Assessment-relativity and pretended dialogs

Does the semantic value of expressions in a language sometimes depend on other things than their utterance context? That depends on what is meant by "semantic value", but for the most part, I think not.

It can appear otherwise if one identifies the content of an utterance with the main proposition it conveys to competent hearers.

Alice, Bob and Carol are searching for honey. Alice sees a bee hive on a tree near Bob and wants to inform both Bob and Carol about this. That is, she wants Bob to acquire the self-locating belief that there is a bee hive on the tree near him, and she wants Carol to acquire the belief that there is a bee hive on the tree over there near Bob. She achieves both goals simultaneously by pointing at the relevant tree and saying, "there's a bee hive on the tree over there".

Since Alice conveys two different (centered) propositions to Bob and Carol with her sentence, one might conclude that her sentence expresses two different contents, one relative to Bob's context of assessment and one relative to Carol's. Content, then, is relative to both an utterance context and an assessment context. However, it is quite implausible that Alice's utterance really has these two propositions as its literal semantic value. Instead, what she expressed was just the proposition that there is a bee hive on the tree she is pointing at, and Bob and Carol figured out the centered propositions they were meant to learn from this information.

### TASK ITEM
According to the text on assessment-relativity, what are Alice, Bob and Carol searching for?

### EXTRACTED DATA
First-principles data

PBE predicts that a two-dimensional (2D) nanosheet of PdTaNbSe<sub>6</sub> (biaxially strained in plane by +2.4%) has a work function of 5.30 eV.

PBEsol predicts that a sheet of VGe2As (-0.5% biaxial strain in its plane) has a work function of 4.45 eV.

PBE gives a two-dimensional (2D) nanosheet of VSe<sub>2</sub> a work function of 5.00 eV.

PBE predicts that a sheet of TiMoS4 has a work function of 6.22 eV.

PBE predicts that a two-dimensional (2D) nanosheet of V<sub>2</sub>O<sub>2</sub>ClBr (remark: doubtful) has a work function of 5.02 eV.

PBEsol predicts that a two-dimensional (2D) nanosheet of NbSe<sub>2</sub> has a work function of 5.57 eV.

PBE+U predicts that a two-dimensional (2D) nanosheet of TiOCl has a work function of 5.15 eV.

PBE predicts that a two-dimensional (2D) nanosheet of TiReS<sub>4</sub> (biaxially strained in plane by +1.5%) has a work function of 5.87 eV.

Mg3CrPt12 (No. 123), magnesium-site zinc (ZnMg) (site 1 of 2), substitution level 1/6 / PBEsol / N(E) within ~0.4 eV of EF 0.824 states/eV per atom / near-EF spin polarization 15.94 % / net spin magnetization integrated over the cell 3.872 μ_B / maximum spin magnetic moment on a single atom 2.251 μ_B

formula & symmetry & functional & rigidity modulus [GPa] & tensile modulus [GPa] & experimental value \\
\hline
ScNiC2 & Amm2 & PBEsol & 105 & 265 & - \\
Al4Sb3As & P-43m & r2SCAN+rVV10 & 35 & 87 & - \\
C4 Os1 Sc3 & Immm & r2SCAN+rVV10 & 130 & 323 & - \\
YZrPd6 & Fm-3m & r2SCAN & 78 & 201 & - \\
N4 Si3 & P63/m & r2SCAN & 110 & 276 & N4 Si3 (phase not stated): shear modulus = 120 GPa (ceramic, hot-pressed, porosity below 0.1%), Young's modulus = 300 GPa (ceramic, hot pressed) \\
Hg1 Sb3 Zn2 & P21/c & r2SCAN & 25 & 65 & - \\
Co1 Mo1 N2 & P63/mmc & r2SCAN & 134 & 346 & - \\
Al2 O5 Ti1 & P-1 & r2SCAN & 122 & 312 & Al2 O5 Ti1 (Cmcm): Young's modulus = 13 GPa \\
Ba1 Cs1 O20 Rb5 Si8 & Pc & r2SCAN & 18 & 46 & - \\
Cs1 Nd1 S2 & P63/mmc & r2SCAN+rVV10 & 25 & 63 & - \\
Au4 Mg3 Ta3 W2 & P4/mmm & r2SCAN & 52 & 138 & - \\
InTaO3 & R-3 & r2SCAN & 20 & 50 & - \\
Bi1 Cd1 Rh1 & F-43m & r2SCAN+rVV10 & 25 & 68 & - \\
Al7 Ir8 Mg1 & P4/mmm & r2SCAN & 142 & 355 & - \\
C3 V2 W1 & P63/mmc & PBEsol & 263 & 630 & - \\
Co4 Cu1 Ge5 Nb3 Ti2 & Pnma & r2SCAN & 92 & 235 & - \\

### ANSWER TO THE EXERCISE
They are searching for honey.